Philip Zelikow: He was one of the handful of central players in managing an extremely complicated set of diplomatic negotiations to achieve German unification peacefully. Of course, he was working in partnership with Chancellor Helmut Kohl. His role was to orchestrate negotiations with the Russians, with the allies, the arms control talks, to work with others in Europe who were concerned, like the Poles, and help juggle all those interests in partnership with others.

Genscher played and continued to play during this period a really historic role in anchoring a kind of center in German politics, and Germans understand this very well. Historians will never forget the role that Genscher played when power transferred from the Social Democrats to the Christian Democrats in 1982 and 1983 during the great Euromissile crisis. And Genscher played a critical part in keeping Germany aligned strongly with NATO and with liberal economic principles that the FDP had long represented.

But Genscher also played a part in trying to bridge the differences between East and West. He had a peculiar sensibility, as a refugee from East Germany, in trying to understand others. He had great confidence in his own skills and had earned the respect of all the foreign ministers who worked with him. He was aggravating sometimes to American ministers, but during the period of German unification he worked in very friendly partnership with the highly skillful American Secretary of State James Baker. The Baker-Genscher combination and the combination of their respective aides, people like Bob Zoellick and Frank Elbe and Dieter Kastrup, turned out to be at the core of the diplomatic machinery that orchestrated unification so superbly.

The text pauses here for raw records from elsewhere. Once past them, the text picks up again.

Simulation summary

Ni<sub>3</sub>In<sub>2</sub>Bi<sub>2</sub> (C2/m, no. 12) / MACE-MPA-0 (machine-learned potential) / bulk modulus 62 GPa
TiNb2Al9 (C2/m) / PET-OMAD-S (machine-learned potential) / bulk modulus 110 GPa
Mo3ReS8 (Pmm2, #25) / GFN1-xTB (tight binding) (remark: doubtful: it relaxed to a cell whose proportions differ from the given one's by over 8%) / bulk modulus 52 GPa
FeCoNi (P3m1) / GGA-PBEsol / bulk modulus 198 GPa; vs experimental value: FeCoNi (alloy, Fm-3m): bulk modulus = 177 GPa (from single-crystal sound velocities)
Cs<sub>2</sub>BrCl (Fm-3m, no. 225) / GGA-PBEsol / bulk modulus 17 GPa
ScGaIn<sub>2</sub>O<sub>6</sub> (R3, no. 146) / GGA-PBE / bulk modulus 162 GPa
Sr4Te3S (Pm-3m) / MACE-MPA-0 (machine-learned potential) / bulk modulus 37 GPa
Bi<sub>4</sub>TeS<sub>3</sub>Se<sub>2</sub> (P2/m, no. 10) / MACE-MPA-0+D3(BJ) (machine-learned potential) / bulk modulus 37 GPa
NaScNCl (R3m, no. 160) / GGA-PBEsol / bulk modulus 72 GPa
TaVN2 (Amm2) / SevenNet-0 (machine-learned potential) / bulk modulus 322 GPa
LaY<sub>2</sub> (P-6m2, no. 187) / PET-OMat-S (machine-learned potential) / bulk modulus 32 GPa
AlGa<sub>3</sub>Sb<sub>4</sub> (P-43m, no. 215) / GGA-PBEsol / bulk modulus 53 GPa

USA Historiker und Diplomat Philip Zelikow
Historian and former US diplomat Philip ZelikowImage: privat

How did Genscher sometimes irritate American diplomats?

The Americans were sometimes in discussions about arms control issues or other problems where they wanted the West Germans to follow the US and NATO line. And Genscher was reluctant to toe anybody else's line (laughing). And there were times, especially in the 1980s during the Reagan years, when Americans found that frustrating. They felt that he was leaning over too far to accommodate Soviet interests and not displaying sufficient solidarity with his partners. But thoughtful Americans realized that in the most difficult moments and on the most serious issues, Genscher was indeed a reliable partner, as West Germany was. I mentioned the example of the Euromissile crisis, but there were others during the period surrounding unification.

In my own work I encountered several examples where the Americans proposed ideas that Genscher did not like, but Genscher also proposed ideas that the Americans didn't like. And they listened to each other. And sometimes Genscher pulled back from his ideas even after he had already publicly floated them, because he was persuaded by the arguments of his partners.

You mentioned the role Genscher's biography and the fact that he hailed from East Germany played in his diplomacy. Can you elaborate on that?

I think it gave him credibility as a person who passionately believed in Western values. But it also gave him credibility as a person who emotionally empathized with people trapped by the Cold War and therefore a sense that he wanted to bridge the differences of the Cold War and humanize this conflict.

What will be the legacy of Genscher?

I think he will be remembered as a person who was both a highly skilled diplomat, but also a person who tried as a diplomat to bridge the differences of East and West. I think he will be remembered in Germany as a quintessential German character - shrewd, skilled, with a little bit of ego, but also great attention to his craft and a great sensitivity to the core values that he believed Germany needed to represent.

Philip Zelikow is professor of history at the University of Virginia. Earlier, he worked on German reunification as a senior National Security Council official under President George H.W. Bush. Together with Condoleezza Rice, he is the author of "Germany Unified and Europe Transformed: A Study in Statecraft" (1995). Zelikow also served as executive director of the 9/11 Commission and as the top adviser to Secretary of State Condoleezza Rice.